Uses of $\lim \limits_{h\to 0} \frac{f(x+h)-f(x-h)}{2h}$

The "symmetric difference" form of the derivative is quite convenient for the purposes of numerical computation; to wit, note that the symmetric difference can be expanded in this way:

$$D_h f(x)=\frac{f(x+h)-f(x-h)}{2h}=f^\prime(x)+\frac{f^{\prime\prime\prime}(x)}{3!}h^2+\frac{f^{(5)}(x)}{5!}h^4+\dots$$

and one thing that should be noted here is that in this series expansion, only even powers of $h$ show up.

Consider the corresponding expansion when $h$ is halved:

$$D_{h/2} f(x)=\frac{f(x+h/2)-f(x-h/2)}{h}=f^\prime(x)+\frac{f^{\prime\prime\prime}(x)}{3!}\left(\frac{h}{2}\right)^2+\frac{f^{(5)}(x)}{5!}\left(\frac{h}{2}\right)^4+\dots$$

One could take a particular linear combination of this half-$h$ expansion and the previous expansion in $h$ such that the term with $h^2$ zeroes out:

$$4D_{h/2} f(x)-D_h f(x)=3f^\prime(x)-\frac{f^{(5)}(x)}{160}h^4+\dots$$

and we have after a division by $3$:

$$\frac{4D_{h/2} f(x)-D_h f(x)}{3}=f^\prime(x)-\frac{f^{(5)}(x)}{480}h^4+\dots$$

Note that the surviving terms after $f^\prime(x)$ are (supposed to be) much smaller than either of the terms after $f^\prime(x)$ in the expansions for $D_h f(x)$ and $D_{h/2} f(x)$. Numerically speaking, one could obtain a slightly more accurate estimate of the derivative by evaluating the symmetric difference at a certain (well-chosen) step size $h$ and at half of the given $h$, and computing the linear combination $\dfrac{4D_{h/2} f(x)-D_h f(x)}{3}$. (This is akin to deriving Simpson's rule from the trapezoidal rule). The procedure generalizes, as one keeps taking appropriate linear combinations of a symmetric difference for some $h$ and the symmetric difference at half $h$ to zero out successive powers of $h^2$; this is the famous Richardson extrapolation.

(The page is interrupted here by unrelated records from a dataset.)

Simulation summary

Within DFT-HSE06, the neutral O vacancy (V$_{\mathrm{O}}$) in Sn$_2$OF$_2$ [C2/m] (supercell size: 30 atoms) is found to have a theoretical largest E$_g$ near the Fermi energy of 1.853 eV and a theoretical energy gap between occupied and unoccupied states of 1.853 eV. MgGa$_2$HfO$_6$ (magnesium gallium hafnium oxide) [R3] was studied in optPBE-vdW, where its theoretical largest E$_g$ near the Fermi energy equals 3.779 eV and its theoretical energy gap between occupied and unoccupied states equals 3.779 eV. Within r2SCAN+D3(BJ), La on the Y site (La$_{\mathrm{Y}}$) (site 2 of 2) in YHBrI [P$\bar{6}$m2] (substituted fraction x = 1/8) is found to have a theoretical largest E$_g$ near the Fermi energy of 3.429 eV and a theoretical energy gap between occupied and unoccupied states of 3.429 eV. The neutral O self-interstitial (O$_{\mathrm{i}}$) in Cs$_2$ZrO$_3$ (cesium zirconium oxide) [Cmcm] (supercell size: 36 atoms) was studied in DFT-PBEsol, where its theoretical largest E$_g$ near the Fermi energy equals 3.808 eV and its theoretical energy gap between occupied and unoccupied states equals 3.808 eV. AgCNS [Pnnm] was studied in vdW-DF-cx, where its theoretical largest E$_g$ near the Fermi energy equals 2.390 eV and its theoretical energy gap between occupied and unoccupied states equals 2.390 eV. Measurements on AgCNS (C2/c) find a band gap of 3.4 eV (powder, nanostructure, diffuse reflectance). ordered KTa$_{0.5}$Nb$_{0.5}$O$_3$ [Cm] was studied in DD-PBE0, where its theoretical largest E$_g$ near the Fermi energy equals 3.897 eV and its theoretical energy gap between occupied and unoccupied states equals 3.897 eV. Measurements on KTa0.5Nb0.5O3 (alloy) find a band gap of 3.6 eV. Ga$_2$SSe$_2$ [I4$_1$md] was studied in DD-r2SCANH, where its theoretical largest E$_g$ near the Fermi energy equals 3.428 eV and its theoretical energy gap between occupied and unoccupied states equals 3.428 eV. A neutral S-on-Se antisite (site 3 of 3) in Cd3ZnSSe3 [Pm] (32-atom cell) was studied in DFT-HSE06, where its theoretical largest E$_g$ near the Fermi energy equals 1.660 eV and its theoretical energy gap between occupied and unoccupied states equals 1.660 eV. Within DFT-HSE06, the neutral Lu self-interstitial (Lu$_{\mathrm{i}}$) in La$_2$YLuO$_6$ (lanthanum yttrium lutetium oxide) [R3] (supercell size: 30 atoms) (remark: doubtful: the cell, or its vacuum, may be too small for this result) is found to have a theoretical largest E$_g$ near the Fermi energy of 3.240 eV. Th2N2S [P-3m1] was studied in DFT-HSE06, where its theoretical largest E$_g$ near the Fermi energy equals 2.454 eV and its theoretical energy gap between occupied and unoccupied states equals 2.454 eV. Within DSH, Ga on the In site (Ga$_{\mathrm{In}}$) in BaInSnH (barium indium tin hydride) [P3m1] (Ga doping level: 25%) is found to have a theoretical largest E$_g$ near the Fermi energy of 0.748 eV and a theoretical energy gap between occupied and unoccupied states of 0.748 eV. Within MVS, Bi substituting for S (site 1 of 2) in Cu2CdSiS3Te [Cm] (1 in 12) is found to have a theoretical largest E$_g$ near the Fermi energy of 0.426 eV and a theoretical energy gap between occupied and unoccupied states of 0.426 eV. Within DFT-HSE06, Cs$_2$PdTe$_2$ (cesium palladium telluride) [Pbam] is found to have a theoretical largest E$_g$ near the Fermi energy of 1.689 eV and a theoretical energy gap between occupied and unoccupied states of 1.689 eV. Zr substituting for Bi in a sheet of Bi2Sb2S3Te3 (1 in 4) was studied in DFT-HSE06, where its theoretical largest E$_g$ near the Fermi energy equals 0.620 eV and its theoretical energy gap between occupied and unoccupied states equals 0.000 eV. SnHfS$_2$Se$_2$ [P$\bar{3}$m1] was studied in HSE06+D3(BJ), where its theoretical largest E$_g$ near the Fermi energy equals 0.895 eV and its theoretical energy gap between occupied and unoccupied states equals 0.895 eV. Within vdW-DF2, Bi on the Sn site (Bi$_{\mathrm{Sn}}$) in AgGaSnS$_4$ (silver gallium tin sulfide) [I$\bar{4}$] (substituted fraction x = 1/5) is found to have a theoretical largest E$_g$ near the Fermi energy of 0.955 eV and a theoretical energy gap between occupied and unoccupied states of 0.136 eV.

RPBE//rev-vdW-DF2 run on the reaction AlH(N(CH3)2)2* → AlH(N(CH3)2)* + N(CH3)2* on Al-terminated Al3Ta(110) (remark: this method puts whole depositions too far uphill) finished: ΔE of reaction with adsorbates at infinite separation = 0.45 eV
rev-vdW-DF2//r²SCAN+rVV10 run on pristine W(110), reaction Hf(NMe2)4 → Hf(NMe2)3* + NMe2* (Hf(NMe2)4 = tetrakis(dimethylamido)hafnium) at a full inhibitor layer of butyl(dimethylamino)dimethylsilane (bound by SiMe2(nBu)(NMe2) → SiC8H20N* + ½ H2; 2.0 per nm²), less one molecule per cell,, 1.48 nm² cell (remark: not checked against measurements) finished: reaction energy with the products still adsorbed, referenced to the separated reactants = -1.26 eV
RPBE//rev-vdW-DF2 run on surface reaction SiHOC(CH3)(CHC(CH3)(O))_ads → acac_ads + SiH_ads on Ir(211), acac: acetylacetonate (remark: not checked against measurements) finished: ΔE of reaction with adsorbates at infinite separation = -0.79 eV
r²SCAN+rVV10 run on TiO2 (amorphous), reaction Ti-O + HF → Ti-F + H-O of one molecule with one Ti-O bond, lowest found in a search over such bonds (remark: this method missed its lab check on reaction energies; a learned potential made the glass; the search is unsure in glasses with a metal; the attacked bond doesn't fully break) finished: ΔE_r with respect to the isolated gas molecule and the empty glass host (exothermic if < 0) = -1.33 eV
r²SCAN+rVV10 run on Si(001)-2x1:H, reaction H(g) + H* → H2(g) (abstraction by a radical) at a surface Ge atom next to Ge, 2.36 nm² cell (remark: not checked against measurements) finished: reaction energy ΔE, separated reactants → separated products = -1.45 eV, pre-desorption reaction energy, from separated reactants to adsorbed products = -1.47 eV, desorption energy of the volatile product = 0.02 eV
HSE06-D3(BJ)//r²SCAN+rVV10 run on amorphous SiO2 with a surface Si-CH3 density of 4.1 nm⁻², etch step (*O)2Si(CH3)2 + HF(g) + HF(g) → (*O)2SiF(CH3) + CH4(g) + HF(g) (HF replacing CH3, with a second HF as the proton's relay), at the Si that starts bonded to O at 1.64, O at 1.65, C at 1.84 and C at 1.85 Å, whose 1.85 Å bond breaks, 1.45 nm² cell (remark: not checked against measurements; may include the release of crowding strain; one patch of a glass that a learned potential made; one site of one small amorphous model) finished: overall reaction energy (isolated reactants to isolated products) = -1.51 eV, energy change on forming the adsorbed products from the separated reactants = -2.03 eV
RPBE//rev-vdW-DF2 run on surface reaction Mo(OH)* + H* → Mo* + H2O* on the Si-terminated Mo5Si3(110) surface (remark: this method puts whole depositions too far uphill) finished: ΔE of reaction with adsorbates at infinite separation = 1.81 eV
rev-vdW-DF2 on r²SCAN+rVV10 geometries run on amorphous SiC:H with a hydrogen content of 42 at.% (simulation cell Si40C44H60), reaction Si-H + HF → Si-F + H2 of one molecule with one Si-H bond, at one 1.5 Å bond picked for a low product, with the attacked Si bonded to 1 H and 3 C, and the leaving H to 1 Si (remark: the same calculation in r2SCAN+rVV10 missed its lab check on reaction energies; the glass is a bond-switching model) finished: energy change on reaction (starting from the free gas and the empty glass, by-product lost to the gas phase, negative if energetically favoured) = -1.44 eV
RPBE//rev-vdW-DF2 run on the reaction Al(EtCp)Cl2* → AlCl2* + (EtCp)* on Al/Co-terminated CoAl(110) (remark: this method puts whole depositions too far uphill) finished: ΔE of reaction with adsorbates at infinite separation = -0.03 eV
RPBE//r²SCAN+rVV10 run on bare Ru(0001), reaction SiH2* → SiH* + H* (further dissociation; following SiH4 → SiH3* + H* and then SiH3* → SiH2* + H*; the grafted Si is bonded to three Ru of the surface), 1.01 nm² cell (remark: not checked against measurements; a ligand had already left the adsorbed group, unlike in the equation; the starting fragment isn't quite the equation's) finished: ΔE_rxn = 0.29 eV, reaction energy to the product at the most stable site found = 0.10 eV
RPBE//rev-vdW-DF2 run on the reaction SiO* → O* + Si* on Al-terminated Al3Ti(110) (remark: not checked against measurements) finished: ΔE of reaction with adsorbates at infinite separation = -0.95 eV
optB88-vdW//rev-vdW-DF2 run on the reaction cyclo[CH2CH2CHCHCH]* → CpH* + H* on N/Ti-terminated TiN(100) (remark: not checked against measurements) finished: ΔE of reaction with adsorbates at infinite separation = 0.87 eV
PBE0-D3(BJ) on r²SCAN+rVV10 geometries run on amorphous SiBCN with 8% H (modelled as Si28B24N54C8H10), reaction Si-N + HF → Si-F + H-N of one molecule with one Si-N bond, at one 1.83 Å bond picked for a low product, with the attacked Si bonded to 3 N and 1 C, and the leaving N to 1 B and 2 Si at angles of 97° and 127° to the bond (remark: the same calculation in r2SCAN+rVV10 missed its lab check on reaction energies; the glass is a bond-switching model; this glass's gap and easiest reactions may be those of defects) finished: ΔE_r with respect to the isolated gas molecule and the empty glass host (exothermic if < 0) = -2.98 eV
r²SCAN+rVV10//rev-vdW-DF2 run on the reaction BO* → B* + O* on Al/Ir-terminated IrAl(110) (remark: not checked against measurements) finished: ΔE of reaction with adsorbates at infinite separation = 0.89 eV
RPBE//rev-vdW-DF2 run on the reaction Ru(EtCp)* → Ru* + (EtCp)* on Al-terminated RuAl(100) (remark: this method puts whole depositions too far uphill) finished: ΔE of reaction with adsorbates at infinite separation = 1.45 eV
r²SCAN+rVV10 run on pristine Mo(110), reaction Hf(NMe2)4 → Hf(NMe2)3* + NMe2* (Hf(NMe2)4 = tetrakis(dimethylamido)hafnium) at a full inhibitor layer of ethanol (bound by EtOH → C2H5O* + ½ H2; 5.9 per nm²), 1.54 nm² cell (remark: not checked against measurements; a product has no bond to the surface, and might desorb) finished: reaction energy with the products still adsorbed, referenced to the separated reactants = 1.51 eV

Lemma: Let $f$ be a convex function on an open interval $I$. For all $x \in I$, $$ g(x) = \lim_{h \to 0} \frac{f(x+h) - f(x-h)}{2h} $$ exists and $f(y) \geq f(x) + g(x) (y-x)$ for all $y \in I$.

In particular, $g$ is a subderivative of $f$.

$$ \begin{eqnarray*} \lim_{h\to 0} \frac{f(x+h)-f(x-h)}{2h} &=& \frac12 \lim_{h\to 0}\left(\frac{f(x+h)-f(x)}h+\frac{f(x)-f(x-h)}h\right) \\ &=& \frac12 (f'(x)+f'(x)) = f'(x) \end{eqnarray*} $$

Assuming, of course that $f$ is differentiable at $x$.

This cannot be used as a definition of the derivative. First the result is half the sum of the left and right derivatives at $x$, when these exist. Second the limit can be well defined even when the sided derivatives do not exist, consider for example $f(x)=|x|^a$ around $x=0$ for suitable values of $a$. More generally, the limit at $x$ exists and is $g'(x)$ as soon as $f=g+s$ with $g$ differentiable at $x$ and $s$ symmetric around $x$ in the sense that $s(x+z)=s(x-z)$ for every $|z|$ small enough hence this notion can be used to get rid of symmetric but badly behaved parts of $f$ around $x$.